Turn off the Lights

Remembering Tom Clancy: Prolific Author & Video Game Entrepreneur

A great sadness washed over me last Wednesday morning in spite of the news that Tom Clancy has died. From his novels to the movies they inspired, along with his video game franchises, Clancy as a story-teller resides in a unique echelon of few and certainly was one of the most prolific for his time. Although adaptations of novels into movies and video games is a long established entertainment practice, few creative souls have attempted to coincide two forms of entertainment media into the same narrative to expand the experience of their stories. None of whom have had as much success as Clancy; though Ian Fleming’s James Bond comes close, Clancy took coinciding media releases of the same narrative far beyond the spy thriller author.


It has been 15 years since Rainbow Six released on book shelves and video game shelves. I still have the first edition hardback and somewhere within the recesses of a .50 caliber ammo can I house my old PC games in rests the game itself. It was an entertainment experience unlike any other as you simultaneously could read through and play through the narrative. The experience was carefully crafted, the novel being written by Clancy himself while the game was developed by a studio he co-founded, Red Storm Entertainment, now Ubisoft Red Storm. Action driving both media, Clancy’s prose fit beautifully with the gameplay amplifying the stories’ suspense by simulating boots on the ground as you traversed the narrative as the Rainbow operatives. Finally having the opportunity to play one of the most beloved Clancy characters, Ding Chavez, only added to the extraordinary experience that was Rainbow Six



As a video game Rainbow Six revolutionized the first-person shooter genre which by 1998 only five years after the release of Doom had one chaotic dimension; constant action. It brought an entirely new dimensions to shooters; a briefing and planning phase which directly effected the behaviors of your friendly AI in-game and therefore outcome of the mission, and friendly AI under your command and control in-game without an invisible hand dictating them as you played among them. During the planning phase you had to plot their course throughout the mission area while also outfitting your team with the gear they required. Though a scripted symphony of movement, breaching, and clearing; once the game launched into the mission and your computer-assisted teammates executed the plan you devised, the results of a well executed plan seemed orchestral, while the results of a poorly executed plan were a calamitous cacophony.


The emphasis was placed on you despite the game being a team effort, as you commanded the entire team. To which their failures were your failures. It was a game that above all else taught you the importance of thought and consideration during planning and moving friendly units together as one; but also consequence. The game was by no means easy, even for a veteran player. The enemies you faced shot well and often true, bullets were very lethal as only a couple would do, a poorly thrown flashbang had drastic and deadly repercussions for everyone in the flash radius, and the environments you operated in commonly offered tactical difficulties such as long hallways with multiple rooms and few points of entry for buildings. Rainbow Six challenged you to a degree rarely seen in video games which often drove you to frustration, but rather than inducing mouse-chucking rage, developed a fine grit and resolve by the time you beat it. Since then, only a few series of games have continued this trend of planning and realistically simulated difficulty; Ghost Recon (yet another Clancy franchise), Operation Flashpoint, ArmA (whom share an original development team), along with SWAT 3 and SWAT 4.
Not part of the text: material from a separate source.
0.9492, 14.642], [6.3852, 3.477, 15.0649], [3.1496, -2.2823, 11.0538], [12.5984, 0.6492, 11.7914], [9.3767, 0.8307, 14.526], [12.5985, 3.3577, 15.0516], [9.4488, -2.2507, 11.1262], [9.459, -6.4294, 11.6958], [15.8203, 0.8307, 14.526], [9.3629, -3.6388, 15.0648], [3.1498, 6.0056, 18.1493]]}}}}, "for reference, copper's adatom on (111), calculated alike": {"migration barrier, eV": {"r²SCAN": 0.05, "PBEsol": 0.05, "RPBE": 0.05}, "activation energy, with its formation, eV": {"r²SCAN": 0.94, "PBEsol": 0.99, "RPBE": 0.75}}, "doubts": ["Some of these results are doubtful; see the notes after them."], "notes_on_the_results": {"doubts": ["The potential's search left paths untried or unsettled that might be lower across [010].", "The search found other magnetic states, lower by up to 0.03 eV in r²SCAN. Their energies are used, but their structures weren't relaxed again. r²SCAN tends to overstate metals' magnetism.", "In r²SCAN the Al adatom on (10-11) forms for 0.06 eV, so in equilibrium this face wouldn't stay as it was cut."]}, "run_times": ["r²SCAN relaxation of the crystal, and its stresses in each functional, in the DFT code (8 atoms): 59 s on 16 vCPUs (AMD EPYC).", "r²SCAN relaxation of the clean face in the DFT code (24 atoms): 43 s on 16 vCPUs (Intel Xeon).", "r²SCAN relaxation, 7 runs (72 to 73 atoms): 9 to 16 s each on one H100.", "r²SCAN single point, with a search for lower electronic states, in the DFT code, 10 runs (72 to 73 atoms): 16 to 47 s each on one H100.", "PBEsol single point, with a search for lower electronic states, in the DFT code, 10 runs (72 to 73 atoms): 12 to 22 s each on one H100.", "RPBE single point, with a search for lower electronic states, in the DFT code, 10 runs (72 to 73 atoms): 12 to 25 s each on one H100.", "r²SCAN vibrations in the DFT code (72 atoms): 44 s on one H100.", "search for forms and paths on a learned potential, 2 runs (73 atoms): 826 to 846 s each on 16 vCPUs (AMD EPYC).", "r²SCAN single points on proposed structures in the DFT code, 7 runs (73 atoms): 13 to 20 s each on one H100.", "r²SCAN climbing-image elastic band in the DFT code, 4 runs (73 atoms): 16 to 30 s each on one H100.", "r²SCAN vibrations, for some of the atoms, in the DFT code, 7 runs (73 atoms): 56 to 77 s each on one H100."]}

To date Clancy worked on or inspired; 21 titles between the Rainbow Six, Ghost Recon, and Splinter Cell series along with three real-time strategy titles, a turn-based strategy title, two aerial combat titles, and the upcoming Tom Clancy’s The Division; by my count that’s 28 video game titles excluding expansions for and Ghost Recon (which would bring the tally to 45).


Along with his 20 novels (16 of which comprise the Jack Ryan universe) Clancy also published two novels based his branded EndWar games and co-developed four other novel series Power Plays, Op-Center, Net Force, and Net Force Explorers that have 48 books between them two of which spawned a made-for-TV film and a television mini-series. The Power Plays novels also served as the basis for three of Red Storm Entertainments’ earliest titles, including their first game Tom Clancy’s Politika.


As a contributor to literature, film, television, and video games Clancy is truly in a class of his own; I for one will greatly miss the man for that which he has given all of us, a remarkably prolific, intriguing, and innovative volume of works.